Associated Press Release by Mary Campbell
Joseph, The Coat And The Amazing AndyNEW YORK:
When pop singer Andy Gibb was invited to play Joseph in "Joseph and the Amazing Technicolor Dreamcoat," he knew neither the Old Testament story about Joseph and his coat of many colors nor the Broadway show.
Told it was the first collaboration by composer Andrew Lloyd Webber and lyricist Tim Rice and where the story came from, Gibb didn’t think it was for him.
"It sounded kind of biblical,"Gibb says. "I didn’t know if I wanted to be in something like that. It was a big transition from being a rock singer to a biblical thing."
Gibb, now 24, is best known as a solo singer, whose three singing older brothers are the Bee Gees, short for Brothers Gibb. Andy Gibb has been moving into theater. He played Frederic in "The Pirates of Penzance" in Los Angeles and Toronto and acted in a movie made for cable TV and shown in early December, "Something’s Afoot."
After the "Joseph" offer last summer, he saw the show on a trip to New York from his newly purchased ranch in Malibu, California, and changed his tune immediately.
"I wanted to be in it," he says emphatically. "I just knew I wanted to do it, no doubt about that. It was so colorful. I wanted to be up on that stage."
Since "Joseph and the Amazing Technicolor Dreamcoat" is called a rock opera, the music didn’t call for "serious tenor singing," as Gibb had feared. Gibb performed the title role during November, the last month of the show’s national tour, in Philadelphia. Audiences were harder to win in Philadelphia, he says. On Broadway there has been a standing ovation nearly every night.
After he saw the show on Broadway he read - and enjoyed - Joseph’s story in the Bible. Now he’s pleased when people come backstage and call him Joseph.
Gibb couldn’t make his Broadway debut until he’d taken another first show-business step for which he as committed, acting in a movie made for cable TV. "Something’s Afoot," an Agatha Christie mystery starring Jean Stapleton, was shot in late September and early October in the Elgin Theater in Toronto.

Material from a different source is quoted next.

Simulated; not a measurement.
{"formula": "CaLa2Pd", "space_group": "Pnma", "property": "relaxed structure and formation energy", "method": {"name": "r²SCAN", "program": "dft", "known_error": "On alloys and other crystals with few anions or none in our tests, it missed measured formation enthalpies by 0.05 eV per atom and volumes by 1.5% on average. Its competing phases and elements may have used any of our builds. Put on one zero, their energies agreed within 0.13 meV per atom in nine of ten, but about one magnetic run in fifty ended in another state."}, "notes": ["A learned potential took the relaxation's first steps, and DFT finished it. No distortion of lower symmetry was looked for, except any that an order of spins or orbitals brings, so the crystal may be unstable against one.", "The hull is built from a list of measured and predicted phases of these elements, in the same method. Most of those were relaxed by a learned potential and then loosely by DFT, which in a few left the potential's cell as it was.", "In our tests the cohesive energies of 22 transition metals missed by 0.4 eV per atom on average, and a compound carries its elements' errors in proportion.", "The states at the Fermi level are averaged over about 0.1 eV.", "The formation energy is relative to fcc Ca, double hcp La and fcc Pd (ferromagnetic in r²SCAN, unlike the real metal; the moments lower that metal by about 10 meV per Pd atom).", "Our list of phases has no other structure of this formula, so none was compared."], "caution": "Some of these results are doubtful; see the notes after them.", "structure": {"cell": {"a": 7.487, "b": 10.518, "c": 6.62}, "sites": [["Ca", "4c", 0.0373, 0.25, 0.1524], ["La", "8d", 0.1663, 0.0645, 0.6741], ["Pd", "4c", 0.3812, 0.25, 0.9113]], "relaxed_in": "r²SCAN", "before_relaxation": {"source": "a calculated one from the Alexandria database", "space_group": "Pnma", "cell": {"a": 7.52, "b": 10.399, "c": 6.565}, "sites": [["Ca", "4c", 0.0334, 0.25, 0.1459], ["La", "8d", 0.1701, 0.0613, 0.6698], ["Pd", "4c", 0.3838, 0.25, 0.9092]]}}, "values": {"formation_energy_eV_per_atom": -0.415, "energy_above_hull_meV_per_atom": 27, "cohesive_energy_eV_per_atom": 3.93, "band_gap_eV": 0.0, "states_at_fermi_level_per_eV_per_atom": 0.73, "unenhanced_sommerfeld_coefficient_mJ_per_K2_per_mol_of_atoms": 1.72, "density_g_per_cm3": 5.41, "volume_Å3_per_atom": 32.58, "magnetic_order": "ferromagnetic", "kind_of_order_is_decided_in_this_method": false, "net_moment_μB_per_formula_unit": 0.49, "dimensions_of_bonding": 3, "is_polar": false, "nearest_neighbours_Å": {"La–Pd": 2.95, "Ca–Pd": 3.03}, "neighbours": {"Ca": "3 Pd (1 at 3.03, 1 at 3.12 and 1 at 3.91 Å, the nearest two 144° apart) and 4 La (2 at 3.82 and 2 at 3.84 Å)", "La": "3 Pd (1 at 2.95, 1 at 2.98 and 1 at 3.75 Å, the nearest two 93° apart), 6 La at 3.65 to 3.90 Å and 2 Ca at 3.82 and 3.84 Å", "Pd": "6 La (2 at 2.95, 2 at 2.98 and 2 at 3.75 Å) and 3 Ca (1 at 3.03, 1 at 3.12 and 1 at 3.91 Å)"}, "shortest_distances_of_other_pairs_Å": {"Ca–Ca": 3.96}, "lowest_mixture_of_other_formulas": [{"formula": "La7Pd3", "space_group": "P6_3mc", "share_of_atoms": 0.714, "formation_energy_eV_per_atom": -0.534, "structure_is_from": "the Materials Project"}, {"formula": "Ca5Pd", "space_group": "Pnma", "share_of_atoms": 0.214, "formation_energy_eV_per_atom": -0.283, "structure_is_by_analogy": true}, {"formula": "Ca", "share_of_atoms": 0.071}], "energy_above_that_mixture_meV_per_atom": 27}, "notes_on_the_results": {"notes": ["The magnetic order is undecided, since a rougher run with opposed spins, which are slight within the atomic spheres, ended near or below parallel spins and wasn't followed up. DFT often gives a metal weak moments that the real one lacks, so this one's may not be real."]}, "run_times": {"relaxation_and_ground_state": ["The learned potential PET-MAD, first guess at the structure, which DFT may not use (16 atoms): 21 s on 4 vCPUs (AMD EPYC).", "r²SCAN single point, 2 runs (16 atoms): 27 s (72 k-points, light settings) and 74 s (24 k-points, spin-polarised) on 4 vCPUs (AMD EPYC).", "r²SCAN single point, 9 runs (16 atoms): from 18 s (180 k-points) to 2.1 min (180 k-points, spin-polarised) on 16 vCPUs (AMD EPYC), summing to 8.5 min.", "r²SCAN relaxation, 2 runs (16 atoms, 90 k-points, 6 steps): 27 s and 70 s (spin-polarised) on 16 vCPUs (AMD EPYC).", "r²SCAN single point with band energies (16 atoms, 180 k-points, bands at 111 k-points, spin-polarised): 1.7 min on 16 vCPUs (AMD EPYC).", "Together these used 3.3 vCPU-hours."]}}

0.033, 29.791], ["W", 5.977, 1.627, 32.04], ["W", 8.219, 0.041, 32.043], ["W", -2.99, 7.962, 32.041], ["W", -0.756, 6.372, 32.048], ["W", 1.487, 4.79, 32.048], ["W", 3.732, 3.207, 32.046], ["W", 3.731, 0.04, 32.049], ["W", 1.49, 7.964, 32.043], ["W", 3.734, 6.377, 32.045], ["W", 5.971, 4.794, 32.044], ["W", -0.752, 3.204, 32.041], ["W", 1.489, 1.621, 32.039], ["B", 4.7, 5.066, 21.126], ["W", 0.302, 8.881, 20.413], ["B", -0.13, 4.673, 25.916], ["W", 3.684, 1.729, 25.265], ["B", 2.177, 6.136, 19.167], ["W", 5.988, 1.821, 19.821], ["B", 5.037, 8.1, 19.521], ["W", 0.801, 7.458, 18.073], ["B", 0.939, 6.047, 23.154], ["B", 5.411, 0.942, 21.947], ["B", 0.652, 3.269, 17.049], ["W", 7.984, 1.587, 17.807], ["W", 0.47, 3.221, 21.094], ["W", -3.081, 8.331, 24.513], ["W", -0.424, 4.325, 23.509], ["B", -2.837, 8.895, 22.456], ["W", 3.817, 9.118, 22.946], ["W", 0.72, 6.037, 21.02], ["W", 6.024, 3.16, 25.137], ["W", 1.301, 6.243, 25.269], ["B", 6.19, 0.084, 18.214], ["W", 3.375, 8.099, 17.89], ["W", 1.279, 8.256, 22.964], ["W", 2.817, 4.316, 20.168], ["B", 5.133, 6.548, 25.924], ["W", -3.204, 9.254, 17.83], ["W", 0.136, 4.754, 18.748], ["B", 5.836, 1.601, 17.288], ["W", -0.713, 1.573, 25.263], ["W", 3.592, 0.282, 23.032], ["W", 4.26, 3.11, 17.82], ["W", -1.244, 7.089, 22.633], ["W", 1.465, 3.267, 25.373], ["B", 6.789, 0.173, 21.334], ["B", 3.697, 1.954, 19.875], ["W", -0.308, 0.667, 20.28], ["W", 4.584, 2.979, 22.009], ["W", -1.984, 4.667, 20.838], ["B", 2.546, 2.266, 21.197], ["W", 7.267, 2.129, 22.559], ["B", -1.486, 7.87, 17.158], ["W", 2.423, 4.908, 17.412], ["W", 1.204, 1.549, 23.05], ["W", 3.943, 0.368, 17.943], ["B", 1.439, 1.047, 25.218], ["W", -1.704, 7.108, 19.306], ["W", 2.882, 7.686, 20.533], ["W", 3.217, 6.403, 22.925], ["W", 2.281, 4.041, 22.966], ["W", 6.669, 4.212, 17.964], ["B", 5.097, 3.848, 19.852], ["W", 5.356, 7.171, 21.466], ["W", 2.271, 0.07, 20.475], ["W", 3.816, 4.829, 25.256], ["W", -0.57, 8.163, 25.364], ["B", -2.165, 9.495, 26.125], ["B", -1.058, 2.957, 19.564], ["W", 1.737, 2.268, 18.688], ["B", 5.34, 1.587, 23.627], ["W", 3.466, 7.876, 25.333], ["W", 4.753, 5.889, 18.984], ["W", -1.893, 5.842, 25.266], ["B", 4.173, 6.342, 16.828], ["W", 5.717, 5.073, 23.179], ["B", -0.966, 6.168, 17.284], ["W", 5.995, 0.149, 25.287]]}, "run_times": ["r²SCAN relaxation of a bulk crystal, in our DFT code (1 atoms): 5 s on 8 vCPUs (AMD EPYC).", "r²SCAN relaxation of the bulk crystals on their common plane lattice, in our DFT code (1 atoms): 10 s on 16 vCPUs (AMD EPYC).", "melting and quenching of the film with the learned potentials PET-MAD-XS and PET-MAD (186 atoms): 1,606 s on 16 vCPUs (AMD EPYC).", "r²SCAN relaxation of the stack, in our DFT code, 3 runs (186 atoms): 46 to 59 s each on one H200.", "r²SCAN single point, in our DFT code, 29 runs (60 to 186 atoms): 37 to 106 s each on one H200.", "search for the weakest rigid cut with the learned potentials PET-MAD-XS and PET-MAD, 3 runs (186 atoms): 129 to 173 s each on 16 vCPUs (AMD EPYC, Intel Xeon).", "r²SCAN relaxation of one of the parted halves, in our DFT code, 6 runs (60 to 126 atoms): 11 to 28 s each on one H200.", "PBEsol relaxation of a bulk crystal, in our DFT code (1 atoms): 4 s on 8 vCPUs (AMD EPYC).", "PBEsol single point, in our DFT code, 9 runs (60 to 186 atoms): 18 to 57 s each on one H200.", "RPBE relaxation of a bulk crystal, in our DFT code (1 atoms): 5 s on 8 vCPUs (AMD EPYC).", "RPBE single point, in our DFT code, 9 runs (60 to 186 atoms): 18 to 54 s each on one H200.", "r²SCAN transmission in our DFT code, 3 runs (306 atoms): 145 to 160 s each on one H200.", "PBEsol transmission in our DFT code (306 atoms): 169 s on one H200.", "LAK transmission in our DFT code (306 atoms): 188 s on one H200.", "PBEsol+SOC transmission in our DFT code (306 atoms): 810 s on one H200."]}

He says, "They had a huge mansion built on stage" a six-ton set. We’d start every evening with a live audience. We kept stopping to get things right and they’d get bored and leave until in the end there was nobody in the audience at all."

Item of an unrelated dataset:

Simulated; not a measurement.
{"formula": "HfZrO4", "space_group": "Cmmm", "property": "point defect", "of": {"defect": "Si on Zr's site"}, "method": {"name": "r²SCAN supercell at one k-point, searched from several starting structures in PBEsol, corrected for its size, and set against HSE06's band edges, with the energies of the states that are stable or nearly so from a larger supercell of 144 atoms", "program": "VASP 6.6.1, with our DFT code for the band edges and the permittivity, and pydefect 0.10.1 for the correction", "known_error": "This sort of defect wasn't checked systematically, but donors' levels deeper than 0.1 eV were 0.4 eV from measured ones on average, and anion vacancies' 0.6 eV, and localised holes were up to 0.8 eV too deep; formation energies were 0.5 eV off for Schottky and Frenkel pairs, nearly all in halides, and a like calculation of neutral oxygen vacancies was 0.8 eV off; those tests had no larger supercell."}, "notes": ["Charges from +4 to −2 were calculated, in a supercell of 72 atoms whose images lie 9.7 Å apart. There, at one mean-value k-point, away from Γ, VASP relaxed 34 defect structures with PBEsol, and then, with r²SCAN, the best at each charge that the defect held. A relaxation stops, often at its first step in the second functional, once it is predicted to gain under 4 meV more in the first or 8 meV in the second, and that gain is counted. One that runs out of steps may have up to 50 meV left. The size correction (after Kumagai and Oba) uses a static permittivity of 27 to 32 by axis.", "An electron that might trap itself beside it wasn't sought. This Si has no valence electron left to give once the defect's charge is 0, so at +2 the further holes are on the host's atoms. Only the nearest neighbours are listed, so longer bonds may be left out. HSE06 often makes so wide a gap too narrow, by a few tenths of an eV or, in the widest, by over 2 eV, so levels may lie further from one edge or both than is given, and one just inside the true gap may be missed. The edges' error also passes into the formation energies of charged states, and of those with a shallow or localised carrier.", "The remaining notes are on the crystal's structure and ground state.", "The gap in r²SCAN is typically 20 to 30% too narrow, by our tests."], "caution": "Some of these results are doubtful; see the notes after them.", "structure": {"cell": {"a": 6.856, "b": 6.871, "c": 3.238}, "sites": [["Hf", "2a", 0, 0, 0], ["Zr", "2c", 0.5, 0, 0.5], ["O", "4g", 0.3043, 0, 0], ["O", "4j", 0, 0.1935, 0.5]], "relaxed_in": "r²SCAN", "starting_structure": "a calculated one from the Materials Project"}, "values": {"host_band_gap_eV": 5.3, "stable_charges": [2, 1, 0], "further_charges_may_be_stable": true, "transition_levels": [{"charges": "+2/+1", "above_valence_band_eV": null, "below_conduction_band_eV": null}, {"charges": "+1/0", "above_valence_band_eV": 0.99, "below_conduction_band_eV": 4.3, "kind": "hole localised at the defect"}], "formation_energy_with_fermi_level_at_valence_band_top_eV": {"+2": 1.36, "+1": 1.44, "0": 2.43}, "formation_energy_with_fermi_level_in_mid_gap_eV": 2.43, "growth_for_these_energies": {"favours_the_defect": "most", "chemical_potentials_from_elements_at_0_K_eV": {"Si": -7.11, "Zr": -9.03}, "in_equilibrium_with": ["the phases into which the crystal would decompose, in its place", "solid ZrO₂ from the Materials Project", "solid ZrSiO₄ from the Materials Project"]}, "unpaired_electrons": {"+2": 0, "+1": 1, "0": 0}, "capture_of_a_carrier": {"charge_before": 1, "captures": "electron", "zero_phonon_line_eV": 4.3, "relaxation_energy_eV": 1.3, "mean_phonon_energy_meV": 55, "huang_rhys_factor": 23.6, "classical_barrier_to_nonradiative_capture_eV": 1.74, "emission_peak_if_radiative_eV": 3.01, "emission_width_at_300_K_eV": 0.71}}, "ground_state": {"method": "r²SCAN", "program": "our DFT code", "energy_above_hull_meV_per_atom": 52, "magnetic_order": "none"}, "notes_on_the_results": {"notes": ["Aligned by the mean electrostatic potential, HSE06's valence-band top lies 0.70 eV below r²SCAN's, and its conduction-band bottom 0.43 eV above r²SCAN's, whose gap is 4.17 eV with the supercell's settings. These values leave out spin–orbit coupling, which hardly changes the ground state's gap. Unless it is said below, a deep level stays put while those edges move, so its depth changes by that edge's shift.", "With r²SCAN, VASP also relaxed the states that are stable or nearly so in a larger supercell, of 144 atoms whose images lie 13.7 Å apart, and corrected them likewise. That changed their energies by +0.09 eV at +2, −0.04 eV at +1, −0.07 eV at +1 with the hole trapped, −0.07 eV at 0, +0.04 eV at −1 and +0.06 eV at −2. The results include those changes, while the structures, the relaxation that follows a capture and any other state's energy are the first cell's. Counting from the valence-band top, the first cell alone gave (+2/+1) unsettled at 0.24 eV; (+1/0) at 0.99 eV; (0/−1) at 4.68 eV. Not all of that is settled. A still larger cell might move (0/−1) by up to as much again, either way.", "The level (+2/+1) isn't settled, since if the localised hole comes out too deep, it comes out too near the valence band. The crossing (+2/0) doesn't depend on that, and lies 0.54 eV above the valence-band top. At the level (+1/0) the hole is localised on a single O (one with 2 Hf and 1 Si neighbours). Its energy is taken from the orbital that it empties, in the distorted cell with that orbital filled, since r²SCAN would spread it out, and moves with the valence-band top from r²SCAN to HSE06.", "At a charge of 0, it has 6 O at 1.86 to 1.94 Å, where Zr had 6 O at 2.10 Å. At a charge of −1, with one unpaired electron and 65% of the atoms' spin on two Zr, it has 6 O at 1.83 to 2.02 Å, where Zr had 6 O at 2.10 Å. At a charge of +2, it has 6 O at 1.73 to 1.91 Å, where Zr had 6 O at 2.10 Å, and lies 0.3 Å off the site, and one O atom has moved 0.9 Å off its site, and two O have formed a bond of 1.54 Å. At a charge of +1 the defect has the localised hole. 77% of its orbital is on one O. The O's bond to Si, of 1.94 Å, lengthens by 0.01 Å, and its 2 bonds to Hf, of 2.14 Å, lengthen by 0.24 Å.", "At a charge of −2 it or the atoms near it can rearrange, but the best such structure that was found misses being stable by 0.12 eV where it comes nearest: it has 3 O at 1.81 to 1.85 Å, where Zr had 6 O at 2.10 Å (of which 3 O are now 2.62 to 2.68 Å away), and lies 0.4 Å off the site.", "These energies put the crystal 52 meV per atom above its competing phases of other formulas, so it is taken as level with them, which narrows the chemical potentials' range or fixes them.", "At a charge of +1 the defect can capture an electron from the conduction-band bottom, which frees 4.30 eV. The atoms then move, by 3.6 amu^½ Å in mass-weighted distance, and give 1.30 eV to phonons, so the emission peaks at 3.01 eV. Of that relaxation, 0.35 eV is the correction for the cell's size, mostly for the ions' polarisation beyond it. The motion and its forces are only those within the cell. By the forces that set off that motion, the phonons' mean energy is 55 meV, and so the Huang–Rhys factor is 24. That makes the band 0.63 eV wide at half its height in the cold, and 0.71 eV at 300 K. The two states' parabolas cross 1.7 eV up, which is the classical barrier to capture without light. Any error in HSE06's gap passes into these energies. Stiff modes rule the phonons' mean energy, so the Huang–Rhys factor is a lower bound. The electron is taken from its band's edge, though by this method it first traps itself in this crystal, by 0.37 eV, which would lower the zero-phonon line by as much. In our tests in GaN, this method's emission peaks were 0.15 to 0.9 eV too low.", "These further numbers aren't settled. A state at a charge of +3 isn't counted, since this method can't put a further, loosely held hole on the same footing as the trapped first one. If it is counted, then by r²SCAN's own states, at +4, +3, +2, +1, 0, −1 and −2, without the trapped one, (+3/+2) lies 0.07 eV above the valence-band top.", "At a charge of −1, but for the move of the conduction-band bottom to HSE06's, electrons are bound hardly more deeply than in the perfect crystal, if at all, and may lie on the host. So that charge isn't counted. By this method a hole also traps itself in the perfect crystal, by 0.34 eV, so no more than the rest of its depth binds it to the defect. Whether a charge more negative than 0 is stable isn't known, since that turns on an energy that this method can't give.", "These numbers aren't settled, and are only for information. With the Fermi level at the valence-band top, the formation energy came out at 7.21 eV at a charge of −1 and 12.63 eV at −2. Counted from the valence-band top, the runs put the level (+2/+1) at 0.08 eV and the level (0/−1) at 4.79 eV.", "O₂ is taken as no richer than at 1000 K and 1 bar, and all else is at 0 K. No growth is in equilibrium with so unstable a crystal. Its own atoms' chemical potentials are on average 0.05 eV higher than those that are used, and one element's may be many times that, which would shift the formation energies, but not the levels.", "This defect has no settled list of stable charges in HSE06 or DD-RSH-CAM, so the functionals aren't compared on those, or on whether it has donor or acceptor levels. Of the levels that can be compared, (+1/0) differs most: r²SCAN, HSE06 and DD-RSH-CAM put it 19%, 14% and 29% of the way up their gaps, and differ by 15% of the gap. Levels that aren't settled in r²SCAN, HSE06 or DD-RSH-CAM are left out of this comparison, and the functionals may differ more on those. These results aren't independent: each hybrid starts from r²SCAN's structures and spins and tries no other charge, and r²SCAN takes HSE06's band edges.", "Across a series of dopants on Zr's site in this crystal, r²SCAN, HSE06 and DD-RSH-CAM agree on the trend of the levels that all three give as values. Among 10 dopants, 11 pairs of those levels have the same charges and lie at least 5% of the gap apart in some functional, and all three put 11 of these pairs in the same order. That leaves out any level that one of them doesn't settle, on which they may agree less. On whether a dopant can turn positive, negative, both or neither anywhere in the gap, they agree for 6 of the 8 whose stable charges all three give.", "The remaining notes are on the crystal's structure and ground state.", "Another structure of this formula, one from the Materials Project in space group I4_1md, lies 15 meV per atom below the crystal."]}, "run_times": {"this_property": ["Our DFT code, r²SCAN single point (6 atoms, 128 k-points): 6 s on 4 vCPUs (AMD EPYC).", "Our DFT code, HSE06 single point (6 atoms, 64 k-points): 6 s on 16 vCPUs (AMD EPYC).", "Our DFT code, r²SCAN single point with band energies (6 atoms, 216 k-points, bands at 4 k-points): 4 s on 4 vCPUs (AMD EPYC).", "Our DFT code, r²SCAN DFPT Γ-point phonons, permittivity and Born charges with their ground state (6 atoms, 128 k-points, further k-points of its own for the field's response): 28 s on 4 vCPUs (AMD EPYC).", "pydefect, finite-size charge corrections, 47 runs: 1 to 4 s each on 4 vCPUs, summing to 1.9 min.", "Its runs, timed or not, include those on the perfect crystal, and any on an element, but not those behind its hull of competing phases."]}}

Each night, cast members learned their lines for the next day. Gibb says, "Instead, I’d find myself slipping in the tape of the "Joseph" soundtrack. I loved the music."

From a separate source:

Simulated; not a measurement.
{"formula": "UO3", "space_group": "Pm-3m", "property": "point defect", "of": {"defect": "interstitial O"}, "method": {"name": "r²SCAN supercell at one k-point, searched from several starting structures in PBEsol, corrected for its size, and set against HSE06's band edges", "program": "VASP 6.6.1, with our DFT code for the band edges and the permittivity, and pydefect 0.10.1 for the correction"}, "notes": ["The remaining notes are on the crystal's structure and ground state.", "A real form can lie above another if it is made at high pressure or temperature. DFT can also misrank two forms, as r²SCAN puts rutile above anatase, and hcp Co above bcc.", "Where empty 5f levels set the gap, that in r²SCAN can be far narrower than a hybrid functional's, and we haven't tested it against measurement.", "With spin–orbit coupling a gap in r²SCAN is usually too narrow, so it needn't be nearer the real one than the gap without."], "caution": "Some of these results are doubtful; see the notes after them.", "structure": {"cell": {"a": 4.14}, "sites": [["U", "1a", 0, 0, 0], ["O", "3d", 0.5, 0, 0]], "relaxed_in": "r²SCAN", "starting_structure": "a measured one from the Crystallography Open Database"}, "values": {"host_band_gap_eV": 3.24, "stable_charges": [2, 1, 0, -2], "transition_levels": [{"charges": "+2/+1", "above_valence_band_eV": 0.29, "below_conduction_band_eV": 2.95}, {"charges": "+1/0", "above_valence_band_eV": 1.09, "below_conduction_band_eV": 2.15}, {"charges": "0/-2", "above_valence_band_eV": 2.35, "below_conduction_band_eV": 0.89}], "formation_energy_with_fermi_level_at_valence_band_top_eV": {"+2": 0.1, "+1": 0.39, "0": 1.48, "-1": 4.36, "-2": 6.18}, "formation_energy_with_fermi_level_in_mid_gap_eV": 1.48, "growth_for_these_energies": {"chemical_potentials_from_elements_at_0_K_eV": {"O": -0.81}, "in_equilibrium_with": ["solid U₃O₈"]}, "unpaired_electrons": {"+2": 0, "+1": 1, "0": 0, "-2": 0}, "capture_of_a_carrier": {"charge_before": 1, "captures": "electron", "zero_phonon_line_eV": 2.15, "relaxation_energy_eV": 0.97, "mean_phonon_energy_meV": 72, "huang_rhys_factor": null, "classical_barrier_to_nonradiative_capture_eV": 0.36, "emission_peak_if_radiative_eV": 1.18, "emission_width_at_300_K_eV": 0.66}}, "ground_state": {"method": "r²SCAN", "program": "our DFT code", "energy_above_hull_meV_per_atom": 19, "magnetic_order": "none"}, "notes_on_the_results": {"notes": ["The perfect crystal gains by a distortion that a defect or a carrier set off in another calculation, so it is probably unstable at 0 K, and these numbers are for the undistorted form.", "Charges from +2 to −2 were calculated, in a supercell of 48 atoms whose images lie 10.1 Å apart. There, at one mean-value k-point, away from Γ, VASP relaxed 17 defect structures with PBEsol, and then, with r²SCAN, the best at each charge that the defect held. A relaxation stops, often at its first step in the second functional, once it is predicted to gain under 4 meV more in the first or 8 meV in the second, and that gain is counted. One that runs out of steps may have up to 50 meV left. The size correction (after Kumagai and Oba) uses a static permittivity of 23.", "Aligned by the mean electrostatic potential, HSE06's valence-band top lies 0.70 eV below r²SCAN's, and its conduction-band bottom 0.68 eV above r²SCAN's, whose gap is 1.86 eV with the supercell's settings. These values leave out spin–orbit coupling, which narrows the ground state's gap by 0.84 eV. Unless it is said below, a deep level stays put while those edges move, so its depth changes by that edge's shift.", "The level (0/−2) takes more than one electron at once (negative U), and there the charge −1 lies 0.53 eV higher.", "At a charge of −2, it has 1 U at 1.85 Å, and one O atom has moved 0.8 Å away from it. At a charge of 0, it has 1 O at 1.46 Å, and one O atom has moved 0.7 Å away from it. At a charge of +1, with one unpaired electron and 91% of the atoms' spin on two O, it has 1 O at 1.34 Å, and one O atom has moved 0.9 Å off its site. At a charge of +2, it has 2 O at 1.44 Å.", "By these energies the crystal can't form from O₂ at 1000 K and 1 bar (−1.10 eV for O), so the growth that needs the least of that gas is taken, whether or not it is the best. From its element at 0 K, whatever else that would form, it costs 0.81 eV less.", "At a charge of +1 the defect can capture an electron from the conduction-band bottom, which frees 2.15 eV. The atoms then move, by 4.9 amu^½ Å in mass-weighted distance, and give 0.97 eV to phonons, so the emission peaks at 1.18 eV. Of that relaxation, 0.25 eV is the correction for the cell's size, mostly for the ions' polarisation beyond it. The motion and its forces are only those within the cell. By the forces that set off that motion, the phonons' mean energy is 72 meV, and so the Huang–Rhys factor is 13. That makes the band 0.62 eV wide at half its height in the cold, and 0.66 eV at 300 K. The two states' parabolas cross 0.36 eV up, which is the classical barrier to capture without light. Any error in HSE06's gap passes into these energies. Stiff modes rule the phonons' mean energy, and far softer ones the atoms' motion, so that Huang–Rhys factor can't be trusted. The electron is taken from its band's edge, though by this method it first traps itself in this crystal, by 0.55 eV, which would lower the zero-phonon line by as much. In our tests in GaN, this method's emission peaks were 0.15 to 0.9 eV too low.", "Much of the conduction-band bottom lies on U, whose 5f levels r²SCAN misplaces, so the defect's levels are less sure than usual. That near the valence-band top, and at so high a charge, (+2/+1) may not lie in the gap at all, given the error of the correction for the cell's size. Not every starting structure settled in the search for a distortion that traps a hole at a charge of −2, so a lower state at a charge of −1 may have been missed.", "These further numbers aren't settled. At a charge of −1 the search for a trapped hole found one that is bound by 1.41 eV, but without the hole that structure relaxes in PBEsol to 0.20 eV below the counted one at −2. The distortion that traps the hole costs 0.81 eV, so that its light would peak at 1.02 eV.", "With the Fermi level less than 0.15 eV below the conduction-band bottom its energy is below zero, so it would form until it had pushed the Fermi level back.", "The level (+2/+1) lies inside r²SCAN's own valence band, and would leave the gap if it moved with that edge to HSE06's. Each charge's spin was chosen at a k-point that splits degenerate levels, and in PBEsol unless another came close there, so a higher one may be the true one. Only the nearest neighbours are listed, so longer bonds may be left out. HSE06 often makes so wide a gap too narrow, by a few tenths of an eV or, in the widest, by over 2 eV, so levels may lie further from one edge or both than is given, and one just inside the true gap may be missed. The edges' error also passes into the formation energies of charged states, and of those with a shallow or localised carrier.", "The remaining notes are on the crystal's structure and ground state.", "The crystal lies 19 meV per atom above another structure of this formula, one from our own calculations in space group I4/mmm."], "on_the_method": {"known_error": "This sort of defect wasn't checked systematically, but donors' levels deeper than 0.1 eV were 0.4 eV from measured ones on average, and anion vacancies' 0.6 eV; formation energies were 0.5 eV off for Schottky and Frenkel pairs, nearly all in halides, and a like calculation of neutral oxygen vacancies was 0.8 eV off."}}, "run_times": {"this_property": ["Our DFT code, r²SCAN single point (4 atoms, 128 k-points): 2 s on 4 vCPUs (AMD EPYC).", "Our DFT code, HSE06 single point (4 atoms, 128 k-points): 5 s on 16 vCPUs (Intel Xeon).", "Our DFT code, r²SCAN single point with band energies (4 atoms, 256 k-points, bands at 4 k-points): 6 s on 4 vCPUs (Intel Xeon).", "Our DFT code, r²SCAN DFPT Γ-point phonons, permittivity and Born charges with their ground state (4 atoms, 256 k-points, 256-point k-mesh for the field's response in a reduced basis, 800-point k-mesh for the sum of the electric susceptibility): 91 s on 4 vCPUs (Intel Xeon).", "pydefect, finite-size charge corrections, 22 runs: 2 to 4 s each on 4 vCPUs, summing to 47 s.", "Its runs, timed or not, include those on the perfect crystal, and any on an element, but not those behind its hull of competing phases."]}}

Gibb has been sent a script for another cable TV movie and another Broadway show, neither of which he has read. He’s also hoping to be offered a part in a Hollywood film.
Gibb, who was 6 months old when his family moved to Australia in 1958, was 5 when the Bee Gees had their first hit record in Australia and 10 when they became internationally known. Barry Gibb, now 34 phoned baby brother Andy in Australia and invited him to join himself and the twins, Robin and Maurice, now 32, in Miami in 1976.
Andy Gibb did. He made a record which came out in 1977, two of its songs becoming hits, "I Just Want To Be Your Everything," and "(Love Is) Thicker Than Water." An album in 1978 produced his biggest hit of all "Shadow Dancing" plus "Everlasting Love." He had one hit record in 1979 "Our Love (Don’t Throw It All Away)."
After "Joseph", Gibb wants to make another album, writing most of the songs himself. Some of his hits were written with his brothers or for him by his brothers. His last singing tour was in 1978 and he’d like to do that again, too. "I miss performing in front of my fans, singing my own hits and stuff," he says.